As the non-sustainability argument has lost its force, the anti-whaling lobby has come up with new lines of attack. It talks about animal welfare. Whaling is, after all, a rather bloody and gory business and it isn’t for the fainthearted. As one Norwegian whaler said, in typical Norwegian matter-of-fact fashion, ‘Of course there’s a lot of blood. Whales are big animals.’ When it comes to hunting – and all sorts of animals are hunted by humans around the world – animal welfare is a pretty strange concern. As Joanne Massiah, minister of food production and marine resources in Antigua and Barbuda, points out, the term ‘humane killing’ is a bit of an oxymoron.
Or the anti-whaling lobby talks up the impact of whale meat on human health – despite the fact that people have been eating it for centuries with little evidence of adverse effects.
The anti-whaling campaigns spearheaded by Australia, New Zealand, Britain and others have little to do with any hard evidence that whale meat is bad for people; nor are they driven by anti-hunting sentiments in general (after all, these countries all kill animals for meat). Rather, this is about moral grandstanding, a way of appearing pure and righteous by trying to tap into the widespread concern for the wellbeing of whales.

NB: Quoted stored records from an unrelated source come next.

Mg 9.423 0.517 8.82
Mg -0.661 7.113 8.787
Mg -0.697 21.538 8.821
Mg 6.118 7.813 8.917
Mg 9.325 14.714 8.936
Mg 2.788 14.776 8.991
Sb 10.991 4.574 9.15
Sb -2.097 18.969 9.103
Sb 4.858 5.183 9.162
Sb 7.794 12.031 9.162
Sb 1.547 12.277 9.182
Sb 4.994 19.552 9.26
Mg 3.137 3.014 9.461
Mg -0.178 10.17 9.649
Sn 6.73 3.06 9.879
Sn 3.502 10.299 9.926
Sn -0.087 2.646 10.025
Sn 9.691 10.004 10.037
Sn 0.006 17.222 10.041
Sn 6.692 17.292 10.018
Sb 4.899 0.663 10.471
Sb 1.681 7.91 10.465
Sb 11.313 0.507 10.819
Sb 8.09 7.828 10.822
Sb 4.877 2.156 15.082
Sb 1.585 9.407 15.059
Sb 11.349 1.92 15.346
Sb 8.071 9.246 15.404
Sn 2.985 7.085 15.818
Sn -0.01 14.265 15.855
Sn 6.387 14.311 15.89
Sn -3.208 21.341 15.927
Sn 3.105 21.592 15.904
Sn 9.948 7.107 16.017
Sn 2.391 2.495 16.327
Sn 5.334 9.968 16.362
Sn 2.404 16.937 16.38
Sb 8.296 4.862 16.535
Sb -1.449 11.885 16.545
Sb 8.22 19.123 16.598
Sb 1.008 19.815 16.795
Mg 6.629 21.376 16.806
Sb 0.949 5.346 16.861
Sb 4.209 12.702 16.873
Mg 6.765 7.068 17.112
Zn 9.793 13.383 17.557
Sn 10.064 17.112 17.627
Sn 0.522 9.919 17.695
Sb 2.237 0.014 17.772
Sn 9.855 2.818 17.89
Sb -0.927 7.316 17.913
Sb 2.127 14.493 17.855
Sb 4.381 7.964 18.139
Sb 7.999 15.063 18.129
Sb 7.813 0.713 18.22

A (106) slab (25 Mg, 60 Sb, 30 Sn and 5 Zn atoms), relaxed in r2SCAN with the first 24 atoms held:
120
Lattice="6.5148 0 0 0 55.0017 0 0 0 23.6962" pbc="T T F"
Sb 1.571 54.977 11.743
Mg 3.257 2.233 11.82
Sb 1.652 4.545 11.812
Sb 1.619 9.134 11.846
Sn 3.257 29.724 11.809
Sb 1.605 32.018 11.839
Sn 3.257 34.317 11.819
Sb 1.639 36.635 11.845
Mg 3.257 6.852 11.856
Sn 3.257 11.435 11.855
Sb 1.628 13.744 11.858
Sn 3.257 16.055 11.891
Sb 1.609 18.357 11.869
Mg 3.257 20.638 11.891
Sb 1.706 22.992 11.872
Zn 3.257 25.186 11.855
Sb 1.686 27.366 11.853
Mg 3.257 38.936 11.855
Sb 1.629 41.231 11.872
Mg 3.257 43.52 11.855
Sb 1.648 45.824 11.902
Sn 3.257 48.149 11.901
Sn 3.257 52.687 11.855
Sb 1.551 50.411 11.953
Sb 1.269 9.201 6.926
Sb 1.422 13.872 6.876
Sb 1.592 31.932 6.92
Sb 1.46 50.489 6.926
Sb 1.611 18.397 6.991
Sb 1.318 27.65 7.019
Sb 1.602 36.599 6.971
Sb 1.241 45.856 6.967
Sb 1.485 4.491 7.095
Sb 1.405 22.905 7.114
Sb 1.432 41.164 7.092
Sb 1.398 54.982 7.217
Mg 2.775 6.988 7.674
Mg 2.708 11.461 7.711
Mg 2.739 25.364 7.734
Mg 2.761 43.643 7.689
Mg 2.738 48.079 7.721
Sn 2.803 15.989 7.828
Sn 2.833 34.19 7.795
Sn 2.899 20.679 7.929
Zn 2.731 29.706 7.852
Sn 2.883 38.902 7.885
Sn 2.789 52.634 7.879
Sn 2.877 2.226 7.961
Sn 0.064 9.169 9.428
Mg 0.128 13.707 9.434
Mg 0.137 31.976 9.399
Sn 6.506 4.598 9.506
Sb 4.865 6.89 9.545
Sb 4.896 11.461 9.518
Mg 0.094 18.289 9.47
Sn 0.042 27.499 9.496
Sb 4.85 29.778 9.459
Mg 0.103 36.592 9.465
Sn 6.51 41.329 9.541
Sn 0.073 45.877 9.492
Sb 4.887 48.162 9.549
Mg 0.147 50.38 9.466
Sb 5.07 2.135 9.633
Sb 4.952 16.013 9.609
Sn 0.005 23.045 9.587
Sb 4.986 34.302 9.559
Sb 5.012 38.913 9.635
Sb 4.862 43.605 9.555
Sb 5.002 52.717 9.595
Zn 0.026 54.887 9.576
Sb 5.029 20.626 9.682
Sb 4.784 25.265 9.662
Sb 4.941 25.213 13.937
Sb 4.853 2.163 14.134
Sn 0.007 4.43 14.133
Sb 5.019 6.845 14.067
Sb 4.958 11.468 14.132
Sn 6.487 22.83 14.137
Sb 4.968 29.766 14.08
Sb 5.026 43.563 14.08
Sb 5.045 48.27 14.133
Mg 0.09 9.183 14.238
Sb 4.923 16.005 14.22
Sb 4.807 20.566 14.217
Mg 0.098 27.477 14.208
Sb 4.889 34.301 14.166
Sb 4.862 38.86 14.162
Sn 6.509 41.139 14.194
Zn 0.095 50.506 14.189
Sb 4.926 52.593 14.187
Sn 0.075 54.907 14.21
Mg 0.149 13.765 14.284
Sn 0.051 18.324 14.281
Mg 0.135 32.074 14.276
Sn 0.066 36.584 14.255
Mg 0.103 45.912 14.28
Sn 2.884 6.837 15.807
Sn 2.873 25.13 15.767
Sn 2.906 43.507 15.834
Sn 2.818 48.212 15.823
Sn 2.81 11.534 15.913
Zn 2.749 20.541 15.878
Sn 2.814 29.785 15.86
Mg 2.664 52.6 15.922
Mg 2.775 2.143 16.015
Mg 2.737 16.074 16.006
Mg 2.719 34.317 15.988
Mg 2.766 38.777 16.035
Sb 1.493 22.817 16.548
Sb 1.412 4.594 16.602
Sb 1.444 41.259 16.634
Sb 1.221 50.26 16.631
Sb 1.594 9.127 16.729
Sb 1.418 18.449 16.706
Sb 1.579 27.398 16.71
Sb 1.656 45.821 16.739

Rune Frøvik of the High North Alliance, a Norwegian umbrella organisation representing whalers, told spiked: ‘The cultural imperialists would have whales exempted from the sustainable-use principle – an exemption that would, quite simply, place whales above and apart from the animal kingdom to which they obviously belong.’ Although whales are often attributed with a human-like intelligence, there is no scientific evidence to support such claims.
Yet still these beasts of the ocean stir up a great deal of passion. There is continual bickering and backbiting at IWC gatherings. Chris Carter, New Zealand’s minister for conservation, said he was deeply disappointed that several Pacific island nations – including The Solomons, New Zealand’s biggest bilateral aid recipient – have allowed themselves to become pawns in Japan’s ‘long, expensive campaign to achieve a whaling majority’. Anti-whaling nations and pressure groups have responded to the Caribbean and Pacific island states’ vote by calling for tourists to boycott the islands.
Adopting the slogan ‘Save the whale’ is an easy way for the anti-whaling nations to establish their green credentials and take the moral high ground. It is also a rather handy and PC way for these nations to distinguish themselves from the apparently ‘uncivilised’ whale-eating nations of the world, to draw a line between their ‘humaneness’ in contrast to the bloody antics of the Japanese and others.
Yet why should these non-whaling nations have the right to tell whaling nations what they can and cannot do? As the science journalist Stuart Blackman said a while back on spiked: ‘[Whales] are to the green movement what cows are to Hindus – except that Hindus aren’t trying to force the rest of the world to give up beef.’